Ferris is in charge of technology, data, and analytics at Loyalty New Zealand. He plays the two separate roles of CDO and CTO and has been with the organization for about three years. He has worked with organizations like European Central Bank, Heineken, and Nike. Ferris says that it was the massive customer data accumulated over years that attracted him to Loyalty NZ.
Speaking about the role of the CDO in strategizing, he says that technology and data should not have their own strategy and should be aligned with the overall organizational strategy.
He then discusses the ways to derive value from data and says that data might be the new oil but it is crude oil. Value can be derived by placing data in front of the right people at the right time to make a key decision.
Sharing his views on the commonality of analytics across services, Ferris opines that the fundamental basics and the ability to answer questions remain the same across sectors like fintech or health care. The biggest commonality is the need for the right data, of the right quality, and at the right time.
He says that the building blocks remain the same and it is not a technology question, it’s about the processes built around it.
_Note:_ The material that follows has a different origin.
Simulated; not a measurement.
{"formula": "Cs2AgInCl6", "space_group": "Fm-3m", "property": "an insulator's quasiparticle gap, as photoemission measures it", "method": {"name": "a repeat of G₀W₀, starting from the crystal as relaxed in r²SCAN+rVV10", "program": "VASP 6.6.1", "settings": {"start": "r²SCAN"}, "as_run": ["G₀W₀ was repeated only on a coarser k-mesh and with the smaller bases, with no estimate of the repeat's own error. The corrections for finer meshes and for the largest basis are our DFT code's in both results, and are unchecked."], "by_quantity": ["band gap, least direct gap: G₀W₀ from r²SCAN"], "the_first_calculation_in_general": "One step of many-body perturbation theory corrects a starting functional's band edges for screened exchange and correlation. Excitons, phonons and spin–orbit coupling, which usually lower absorption edges, are left out. Started from r²SCAN it averaged 0.1 eV above 24 simple solids' measured gaps, and started from HSE06 0.3, scattering by 0.2. From r²SCAN, shallow filled d levels left gaps too narrow, by 1.4 eV in CuCl and 0.5 in ZnO, probably partly because our basis is incomplete. Our DFT code calculates the quasiparticle levels. Our own scripts extrapolate them in plane waves and k-points, interpolate the corrections onto the crystal's denser bands, and for heavy atoms may estimate spin–orbit coupling from its effect in r²SCAN."}, "notes": ["VASP repeated G₀W₀ from r²SCAN on the ground state's structure, with its own PAW files, on 8 k-points. VASP also repeated the runs that extrapolate the basis, up to a cutoff of 165 eV in the screening, on a coarse mesh. The corrections for finer meshes and higher cutoffs are our DFT code's."], "caution": "Some of these results are doubtful; see the notes after them.", "structure": {"cell": {"a": 10.423}, "sites": [["Cs", "8c", 0.25, 0.25, 0.25], ["Ag", "4a", 0, 0, 0], ["In", "4b", 0.5, 0.5, 0.5], ["Cl", "24e", 0.2576, 0, 0]], "relaxed_in": "r²SCAN+rVV10", "starting_structure": "a measured one from the Crystallography Open Database"}, "values": {"band_gap_by_G₀W₀_from_r²SCAN_in_eV": 3.09, "least_direct_gap_by_G₀W₀_from_r²SCAN_in_eV": 3.09, "excess_of_the_least_direct_gap_over_the_band_gap_by_G₀W₀_from_r²SCAN_in_eV": 0}, "notes_on_the_results": {"notes": ["Band gap by G₀W₀: 3.09 eV with VASP's runs in place of those of our DFT code, against 3.03 from our DFT code alone.", "G₀W₀ was repeated only on a coarser k-mesh and with the smaller bases, with no estimate of the repeat's own error. The corrections for finer meshes and for the largest basis are our DFT code's in both results, and are unchecked."]}, "run_times": {"this_calculation": ["VASP, G₀W₀@r²SCAN quasiparticle energies with their ground state, 3 runs (10 atoms): from 6.6 min (4 k-points, 688 bands, 100 eV screening cutoff) to 12 min (2×2×2 k-mesh, 688 bands, 100 eV screening cutoff) on 16 vCPUs (AMD EPYC), summing to 25 min.", "VASP, G₀W₀@r²SCAN quasiparticle energies with their ground state (10 atoms, 4 k-points, 1,440 bands, 165 eV screening cutoff): 5.4 min on 60 vCPUs (Intel Xeon).", "Together these used 12 vCPU-hours."]}}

With the right foundational pieces, organizations can get great outcomes even with outdated technology.
Regarding the future of marketing analytics, Ferris says that while the basic principle remains the same, only the ability to do it at scale has changed. One-to-one conversations can now be taken to millions, especially with mobile technology.
He then shifts to the topic of developing digital transformation culture, noting that any sort of digital transformation leads back to a group of humans deciding to do things differently. The human aspect is followed by outcomes, behaviors, value, and technology. Ferris maintains, however, that the culture change happens top-down, beginning with the leadership in any organization.
In concluding the conversation, Ferris talks about the future of AI and ML. He says that the biggest impact will be getting more AI and ML capabilities baked into the things around us. These technologies, he adds, will take over more than 80% of repetitive manual tasks.